Networking in Cyberspace: Accepting LinkedIn Invitations From Strangers Comes With Potential Reward, Greater Risks

The rules and etiquette behind using LinkedIn are relatively simple when compared to other social media sites that are plastered with unwritten, unspoken rules.

The one gray area that still confuses users on the professional networking site, however, lies in the decision to accept or reject invitations from people you don’t actually know.

The very principle of LinkedIn encourages users to grow their network on the site for the sake of possible opportunities and positive partnerships.

The idea of having a vast network of hundreds of professionals can be enticing and often drives people to accept invitations from almost anyone who comes across their page.

After all, there can’t be a real downside to expanding your connections, right?

Of course not. The problem is that you aren’t actually expanding your connections by blindly accepting invitations from strangers on LinkedIn.

That’s because many things tend to be true of those anonymous connections.

For one, you probably won’t ever interact with those people, which makes their presence in your list of digital connections relatively worthless and potentially dangerous.

“I soon discovered the downside to getting linked with people I didn’t know,” USA Today’s Steven Petrow writes. “… If I did connect with someone I didn’t know, I felt even more uncomfortable — you know that old saying about being judged by the company you keep? I realized I didn’t want to be professionally associated with people I don’t know (especially when I heard that one of my connections had been fired from her job for dealing drugs in the workplace!).”

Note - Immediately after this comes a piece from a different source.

# Bound pairs of defects: K3AgSe2O6, polymorph F2

The nominal charges in K3AgSe2O6 are K +1, Ag +1, Se +4 and O -2.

That’s the reality of those seemingly harmless digital connections.

They are real enough that when one of your connections earns a troubling reputation, it could also cause other LinkedIn users to question your integrity as well.

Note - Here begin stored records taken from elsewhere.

F1-1, at 0.0 meV/atom, seen along a (left) and as one sheet, face on (right), with its conventional cell outlined. Polyhedra are drawn round Cs where four to nine neighbours enclose it.

The special quasirandom structure of F1, relaxed:
P1; a 8.660, b 11.018, c 19.391, α 91.9, β 95.9, γ 106.5
Cs 0.306 0.129 0.992
Cs 0.935 0.654 0.913
Cs 0.733 0.050 0.717
Cs 0.419 0.196 0.258
Cs 0.063 0.833 0.631
Cs 0.470 0.055 0.508
Cs 0.941 0.048 0.415
K 0.705 0.394 0.472
K 0.772 0.417 0.691
K 0.282 0.188 0.761
K 0.625 0.940 0.902
K 0.492 0.798 0.104
K 0.080 0.667 0.407
Rb 0.297 0.543 0.741
Rb 0.414 0.502 0.950
Rb 0.492 0.626 0.319
Rb 0.002 0.351 0.270
Rb 0.759 0.532 0.142
Rb 0.918 0.274 0.039
Rb 0.525 0.665 0.557
Tl 0.248 0.381 0.445
Tl 0.363 0.324 0.592
Tl 0.662 0.283 0.873
Tl 0.996 0.309 0.856
Tl 0.307 0.454 0.139
Tl 0.094 0.501 0.561
Tl 0.999 0.222 0.589
N 0.158 0.838 0.115
N 0.531 0.057 0.116
N 0.737 0.718 0.039
N 0.704 0.784 0.997
N 0.722 0.249 0.161
N 0.898 0.003 0.202
N 0.053 0.800 0.143
N 0.628 0.152 0.138
N 0.891 0.020 0.147
Cs has 0 to 3 N at 3.19–4.10 Å (uncounted ones from 4.05); K has 0 to 4 N at 2.73–3.08 Å; Rb has 0 to 3 N at 2.93–3.52 Å; N–N contacts of 1.10–1.18 Å.
Volume 48.90 Å³/atom. Energy +66.9 meV/atom.

F1-SQS, at +66.9 meV/atom, seen along a (left) and as one sheet, face on (right), with its conventional cell outlined.

## Competing phases

455 phases of these elements were relaxed in the same potential. They are known or predicted structures, some with an element swapped. The lowest mixture of them with the composition Cs7K6Rb7Tl7N9, by shares of the atoms, with formation energies in eV per atom:
0.3750 of CsN2 (I4/mmm), -0.0523
0.0528 of Cs8Tl11 (R-3c), -0.1863
0.2833 of K10Tl7 (P21/c), -0.1221
0.0944 of CsTl (Cmce), -0.1710
0.1944 of Rb (Fm-3m), -0.0001
The mixture's formation energy is -0.0802 and that of the lowest state of Cs7K6Rb7Tl7N9 is -0.0417 eV per atom, so the crystal lies 38.5 meV/atom above the mixture at 0 K, without zero-point energy. At 0 K in this potential, Cs7K6Rb7Tl7N9 is unstable against decomposition into CsN2, Cs8Tl11, K10Tl7, CsTl and Rb. A competing phase that the list lacks would raise that height.

Other phases, with the space group that each started in, its formation energy in eV per atom and its height in meV per atom above that mixture's plane:
KTl (Cmce) -0.144, 0
RbTl (Cmce) -0.134, 0
Rb (P-1) 0.001, +1
Rb (Im-3m) 0.001, +1
Rb8Tl11 (R-3c) -0.151, +4
K8Tl11 (R-3c) -0.155, +8
CsRb8 (I4/mmm) 0.001, +9
CsRb7 (P4/mmm) 0.001, +10
Cs2Rb13 (P-1) 0.001, +11
CsRb5 (Cmmm) 0.002, +14
CsKRb6 (P4/mmm) 0.003, +15
CsK2Rb6 (P42/mnm) 0.002, +15
Cs2KRb9 (P4/mmm) 0.001, +15
Cs3Rb13 (Amm2) 0.002, +16
Cs3K5Rb16 (Cm) 0.004, +17
Cs4KRb15 (P4/mmm) 0.002, +17
CsRb3 (Fm-3m) -0.001, +18
CsKRb4 (Amm2) 0.003, +19
CsRb3 (I4/mmm) 0.000, +19
Cs2Rb7 (P-31m) 0.002, +19
K (Fm-3m) 0.000, +20
CsRb3 (P63/mmc) 0.001, +20
CsRb3 (Pm-3m) 0.002, +20
RbN2 (Cmcm) -0.008, +20
CsK4Rb4 (I4/mmm) 0.004, +21
Cs3Rb8 (C2/m) 0.001, +21
K (P63/mmc) 0.001, +21
K (R-3m) 0.001, +21
CsRb4 (Immm) 0.006, +21
CsK2Rb5 (Immm) 0.007, +21
CsK3Rb4 (Pmn21) 0.006, +22
K (Im-3m) 0.003, +23
Cs2Rb5 (C2/c) 0.002, +23
CsKRb3 (P21/c) 0.005, +24
Cs5Tl9 (P-62m) -0.175, +24
CsKRb2 (Fm-3m) 0.001, +24
CsK2Rb3 (C2/m) 0.006, +25
CsK4Rb3 (Pmn21) 0.006, +25
Cs2K5Rb5 (C2/m) 0.005, +25
Cs2K2Rb5 (C2/m) 0.004, +25
Cs3K4Rb7 (C2/m) 0.005, +26
KRbN4 (C2/m) -0.004, +27
CsK6Tl4 (I-42m) -0.088, +27
CsKN4 (I41/amd) -0.016, +28
CsK15 (P-6m2) 0.005, +28
Cs4K9Rb11 (Cmmm) 0.008, +28
Cs4K5Rb7 (I-42m) 0.004, +28
CsK5Rb2 (Amm2) 0.007, +28
CsK14Rb (Amm2) 0.007, +29
Cs2KRb6 (C2/c) 0.010, +29
Cs4K3Rb7 (C2/m) 0.004, +29
CsRb14Tl27 (P-62m) -0.144, +30
KTl (Cmcm) -0.114, +30
CsK6Rb (Amm2) 0.006, +30
CsK8 (I4/mmm) 0.005, +31
Cs2K4Rb3 (C2/m) 0.006, +31
Cs3KRb5 (P-62m) 0.004, +31
Cs3K2Rb4 (C2/m) 0.002, +31
KN2 (I4/mmm) -0.003, +31
Cs4K7Rb5 (I-42m) 0.004, +31
KTl2 (Imma) -0.154, +32
Cs3KRb4 (P4/mmm) 0.002, +32
Cs2K3Rb3 (Immm) 0.006, +32
Cs3Rb4 (Immm) 0.001, +32
Rb5Tl9 (P-62m) -0.140, +33
Cs2K8Rb3 (P2/m) 0.010, +33
Cs2K12Rb5 (C2/m) 0.013, +34
Cs5KRb6 (Cmmm) 0.001, +34
RbTl (Cmcm) -0.100, +34
Cs2K13 (P-1) 0.007, +34
CsK2Rb2 (Immm) 0.012, +34
CsK2Rb4 (P1) 0.018, +34
CsK7 (P4/mmm) 0.008, +34
CsK2Rb (Fm-3m) 0.006, +34
CsK3Rb (Cmcm) 0.008, +35
Cs2K9Rb (P4/mmm) 0.008, +35
CsK6Rb2 (C2/m) 0.014, +35
Cs4K4Rb5 (I4/m) 0.007, +36
Cs2K3Rb4 (C2/c) 0.013, +36
CsK5 (Cmmm) 0.007, +36
Cs2K3Rb2 (C2/m) 0.006, +36
CsKRb (I4mm) 0.005, +36
CsRb2 (P63/mmc) 0.012, +36
CsK4Rb (F-43m) 0.011, +36
Cs4Rb5 (I4/mmm) 0.004, +36
Cs2KRb2 (C2/c) 0.004, +37
Cs4K5Rb4 (I4/m) 0.007, +37
RbN3 (I4/mcm) 0.006, +37
Cs4KRb4 (I4/mmm) 0.003, +38
Cs3K4Rb4 (P-1) 0.011, +38
Cs3K8Rb (P3m1) 0.006, +38
Cs3K2Rb7 (P2/m) 0.016, +38
Cs2Tl3 (I4/mmm) -0.152, +38
Cs2KRb3 (R-3m) 0.011, +39
Cs5K2Rb12 (C2/m) 0.017, +39
Cs2K5Rb (I4/mmm) 0.008, +39
Cs3K4Rb2 (C2/m) 0.006, +39
CsK4Rb2 (Fmmm) 0.018, +40
CsK2 (P63/mmc) 0.002, +40
CsRb (Cmmm) 0.003, +40
KRbTl4 (Imm2) -0.142, +40
Cs4KRb8 (Pmm2) 0.016, +40
Cs3KRb6 (R-3m) 0.016, +40
Cs2K2Rb7 (C2/m) 0.023, +40
Cs3Rb11 (Immm) 0.024, +40
Cs4K7Rb3 (C2/m) 0.009, +40
Cs3K13 (Amm2) 0.010, +40
Cs2K5 (I4/mmm) 0.005, +40
Cs6KRb12 (R-3m) 0.016, +40
K5Tl9 (P-62m) -0.139, +40
Cs2K3Rb (C2/m) 0.006, +40
KTl (P63/mmc) -0.104, +40
CsK3 (I4/mmm) 0.007, +40
KN3 (I4/mcm) 0.004, +41
Cs3K2Rb8 (C2/m) 0.021, +41
Cs3K2Rb9 (Immm) 0.022, +41
Cs2KRb16 (R3m) 0.032, +41
CsTl (Cmcm) -0.129, +42
Cs3K8 (C2/m) 0.007, +42
N2 (P213) 0.000, +42
N2 (Pa-3) 0.000, +42
Cs2K2Rb (R-3m) 0.005, +42
N2 (P42/mnm) 0.000, +42
Cs3K7Rb4 (C2/m) 0.016, +42
Cs3K3Rb8 (Immm) 0.022, +42
Cs6Rb7 (P63/mmc) 0.008, +42
CsK3 (Fm-3m) 0.009, +42
CsK3 (P63/mmc) 0.009, +42
Cs2K4Rb5 (P2/m) 0.022, +42
Cs5Rb4 (I4/mmm) 0.002, +42
Cs4KRb3 (Pmma) 0.003, +43
Cs4Rb3 (Immm) 0.001, +43
CsRb6Tl4 (I-42m) -0.061, +43
CsN3 (I4/mcm) -0.006, +43
N2 (R-3c) 0.002, +43
Cs3K3Rb2 (Pm) 0.009, +44
RbTl2 (Imma) -0.135, +44
CsK3 (Pm-3m) 0.011, +44
Cs3K4Rb (P4/mmm) 0.007, +45
Cs2K6Rb (C2/m) 0.015, +45
Cs2K15Rb2 (R-3m) 0.021, +45
Cs3K2Rb5 (P4/mbm) 0.019, +45
Cs2K5Rb4 (C2/m) 0.023, +45
Cs5K5Rb2 (C2/m) 0.006, +45
Cs5Rb3 (P4/mmm) -0.001, +45
CsK12 (I4/mmm) 0.021, +45
Cs2KRb (Fm-3m) 0.004, +45
Cs4KRb2 (R-3m) 0.001, +46
Cs3K4Rb3 (Amm2) 0.016, +46
KTl (Fd-3m) -0.098, +46
K49Tl108 (Pm-3) -0.145, +46
Cs7K3Rb4 (C2/m) 0.005, +46
Cs5K4Rb2 (C2/m) 0.005, +46
Cs6K7 (P63/mmc) 0.002, +46
Cs3K7 (C2/m) 0.011, +47
Cs3K6Rb2 (Im-3m) 0.016, +47
Cs2K16Rb (R3m) 0.022, +47
Cs12K2Rb7 (P-3) 0.004, +48
Cs4K3Rb2 (C2/m) 0.008, +48
KN2 (Immm) 0.013, +48
K2Tl (C2221) -0.055, +48
Cs3K2Rb (P4/mmm) 0.004, +48
Cs2K4Rb (P2/m) 0.016, +48
K13Tl2 (P-1) -0.005, +48
Cs2Rb (I4/mmm) -0.001, +48
Cs3K5 (P4/mmm) 0.009, +48
Cs3K3Rb4 (Amm2) 0.021, +49
Cs12KRb6 (R-3) 0.002, +49
Cs2K17 (R-3m) 0.024, +49
Cs4K2Rb3 (C2/c) 0.012, +49
Cs4K3Rb (Pmma) 0.006, +50
Cs4K4Rb (I4/mmm) 0.009, +50
Cs6KRb9 (I4/m) 0.021, +50
Cs3K7Rb2 (R-3m) 0.021, +50
Cs3KRb2 (Cmc21) 0.011, +51
Cs2K8Rb (C2/m) 0.023, +51
Cs5K2Rb2 (C2/m) 0.006, +51
Cs4K2Rb5 (C2/m) 0.021, +51
Cs8K3Rb3 (C2/m) 0.005, +51
Cs2K5Rb3 (Cmc21) 0.027, +51
Cs3Rb2 (Fdd2) 0.008, +52
Cs6KRb10 (P-31m) 0.025, +52
CsN4 (C2/m) 0.004, +52
Cs5Tl6 (C2/m) -0.127, +52
K5Tl4 (R-3m) -0.078, +52
Cs2K7Rb2 (C2/m) 0.027, +53
Cs3K2Rb2 (P-1) 0.016, +53
Cs5K2Rb4 (C2/m) 0.016, +53
Cs2K7Rb (Cmmm) 0.025, +53
Cs2K5Rb2 (Ima2) 0.026, +53
Cs5Rb2 (C2/c) 0.001, +54
Cs6KRb8 (P-3) 0.023, +54
CsK (Pm-3m) 0.007, +54
Cs5KRb2 (Amm2) 0.005, +54
Cs2K3 (Fdd2) 0.014, +55
Cs4K4Rb3 (P-1) 0.021, +55
Cs7K6Rb (R3) 0.010, +55
Cs7KRb12 (R-3) 0.028, +55
Cs4K5 (I4/mmm) 0.012, +55
Cs5K7 (Pmm2) 0.013, +55
Cs3Rb (P63/mmc) 0.000, +55
Cs3K5Rb (P63/mcm) 0.020, +56
Cs5K4 (C2/m) 0.006, +56
Cs6Rb5 (Immm) 0.016, +56
RbTl (P63/mmc) -0.078, +56
Cs3K4 (P63/m) 0.013, +56
Cs3K11 (Immm) 0.025, +56
Cs2K7 (R-3m) 0.024, +56
Cs8KRb3 (P-31m) 0.005, +56
Cs4K8Rb (Pmm2) 0.022, +56
K3Tl7 (Cmcm) -0.137, +57
K3RbTl8 (P3m1) -0.127, +57
Cs5K4Rb4 (I4/m) 0.022, +57
Cs4K3 (C2/m) 0.006, +57
Cs4KRb (C2/m) 0.005, +57
Cs5K3Rb6 (Immm) 0.027, +57
Cs4Rb7 (P-6m2) 0.031, +57
Cs5K2Rb (Pbam) 0.007, +58
RbN3 (P4/mmm) 0.027, +58
Cs3K2Rb3 (Cmcm) 0.025, +58
Cs5K3 (P4/mmm) 0.005, +59
Cs7Rb2 (P-31m) 0.002, +59
Cs9KRb2 (P4/mmm) 0.003, +60
Cs2K (I4/mmm) 0.005, +60
Cs5K3Rb (P63/mcm) 0.013, +61
K2RbTl7 (Cmcm) -0.131, +61
Cs3Rb7 (P63mc) 0.039, +61
Cs8K2Rb (C2/m) 0.005, +62
Cs3K8Tl (P63mc) 0.008, +62
RbN4 (P21/c) 0.028, +62
Cs6K12Rb (R-3m) 0.026, +62
Rb5Tl4 (R-3m) -0.057, +62
Cs5Rb (Cmmm) 0.001, +62
Cs2K4Tl (I4/mcm) -0.009, +62
CsN3 (P4/mmm) 0.013, +62
Cs3K (I4/mmm) 0.002, +62
Cs8K3 (C2/m) 0.005, +64
Cs4K5Rb2 (C2/m) 0.028, +64
Cs6Rb (R-3) 0.001, +64
Cs7K3 (C2/m) 0.007, +64
KN3 (P4/mmm) 0.028, +65
Rb2Tl3 (I4/mmm) -0.096, +65
Cs2N3 (I-43d) 0.010, +65
CsK3Tl8 (P3m1) -0.125, +65
Cs3K (P63/mmc) 0.005, +65
Cs5Rb6 (C2/m) 0.032, +66
Cs6K6Rb (Immm) 0.023, +66
Cs5K2 (C2/c) 0.008, +66
KN3 (C2/m) 0.030, +66
KN3 (R-3m) 0.030, +66
Cs7Rb (Fm-3m) 0.002, +66
Cs2Rb3 (Immm) 0.037, +66
Cs8Rb (I4/mmm) 0.001, +66
RbTl2 (P63/mmc) -0.113, +66
Cs8K3Rb (P-31m) 0.013, +66
Cs3K (Pm-3m) 0.007, +67
Cs4Rb (Fdd2) 0.008, +67
Cs7KRb5 (Cm) 0.026, +67
Cs12K7Rb (R-3) 0.016, +67
Cs10K6Rb (P-31m) 0.017, +67
Cs12K6Rb (R-3) 0.015, +68
Cs6K8Rb (R-3) 0.029, +69
Cs5K5Rb (P-6m2) 0.026, +69
Cs6K (R-3m) 0.003, +69
Cs3K2 (R-3c) 0.017, +69
Cs5K (Cmmm) 0.005, +69
Cs13Rb (R3) 0.001, +69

Not to mention the fact that linking with people you don’t really know often just leads to a pointless virtual relationship that eventually gets lost in the sea of faces that are actually familiar to you.

It all points to the fact that there should be some sort of caution in selecting who you want to link with on the site, but that doesn’t mean you should deny every invitation that comes from a person you haven’t shaken hands with.

LinkedIn gives you access to people you may have never had the chance to meet otherwise.

If you are going to accept invitations from strangers, make sure those decisions are industry specific.

Is there something for you to gain from that connection and is there a reason you would want to reach out to them relatively soon?

These types of pairings could lead to potential clients or mutually beneficial professional relationships.

Perhaps the best tool to navigating the tricky waters of “accept or not to accept” is to invest in going premium on the site and first communicate with people via InMail.

It will allow you to actually have an interaction with that person before connecting with them, eliminating the problem of connecting with “strangers” all together.

Other than that, don’t let the desire to have a large number of connections fool you. That number may impress LinkedIn newbies, but the business veterans on the site won’t be moved by a staggering number of accepted invitations paired with a body of work that shows a stunning lack of real connections and face-to-face networking.